##### Excerpt #####
From b35230dd366f460bd739dda3bf392415157b731c Mon Sep 17 00:00:00 2001
From: Carlos Villela <cvillela@nvidia.com>
Date: Mon, 15 Jun 2026 21:54:01 -0700
Subject: [PATCH 1/6] test(e2e): migrate GPU double onboard to Vitest

Signed-off-by: Carlos Villela <cvillela@nvidia.com>

From f435eb5e9b9d2bd6d82252062b884d6826d66ec9 Mon Sep 17 00:00:00 2001
From: Carlos Villela <cvillela@nvidia.com>
Date: Tue, 16 Jun 2026 08:40:45 -0700
Subject: [PATCH 2/6] test(e2e): add GPU double onboard Vitest migration

---
 .github/workflows/e2e-vitest-scenarios.yaml   |  66 +++++
 .../live/gpu-double-onboard.test.ts           | 264 ++++++++++++++++++
 2 files changed, 330 insertions(+)
 create mode 100644 test/e2e-scenario/live/gpu-double-onboard.test.ts

diff --git a/.github/workflows/e2e-vitest-scenarios.yaml b/.github/workflows/e2e-vitest-scenarios.yaml
index 4b5d9b2d3f..7ce28e1c64 100644
--- a/.github/workflows/e2e-vitest-scenarios.yaml
+++ b/.github/workflows/e2e-vitest-scenarios.yaml
@@ -1784,6 +1784,71 @@ jobs:
           if-no-files-found: ignore
           retention-days: 14
 
+
+  gpu-double-onboard-vitest:
+    needs: generate-matrix
+    if: ${{ (inputs.jobs == '' && inputs.scenarios == '') || contains(format(',{0},', inputs.jobs), ',gpu-double-onboard-vitest,') || contains(format(',{0},', inputs.scenarios), ',gpu-double-onboard,') }}
+    runs-on: linux-amd64-gpu-rtxpro6000-latest-1
+    timeout-minutes: 100
+    env:
+      FREE_STANDING_VITEST_JOB: "1"
#####
◆ Problem description
Using the patch text on the GPU double onboard migration, answer these questions.
1. What is the date line of the patch marked "[PATCH 1/6]"?
2. How many insertions in total does the summary of changed files give?
3. What value is set for "timeout-minutes" in the "gpu-double-onboard-vitest" job?
##### Dataset #####
Relaxed surfaces of Si3Be13B6C2 (P-4m2)

Miller indices refer to the conventional cell with roughly a = 3.2 Å, c = 18.4 Å. A slab's termination, or an adsorbate's site, needn't be the most stable one. Unless it was free, the lattice is the bulk crystal's, which may come from another functional.

A (104) slab (24 B, 52 Be, 8 C and 12 Si atoms), relaxed in r2SCAN with the first 48 atoms held:
96
Lattice="3.2496 0 0 0 22.5446 0 0 0 23.1751" pbc="T T F"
#####
◆ Written response
1. Mon, 15 Jun 2026 21:54:01 -0700
2. 330
3. 100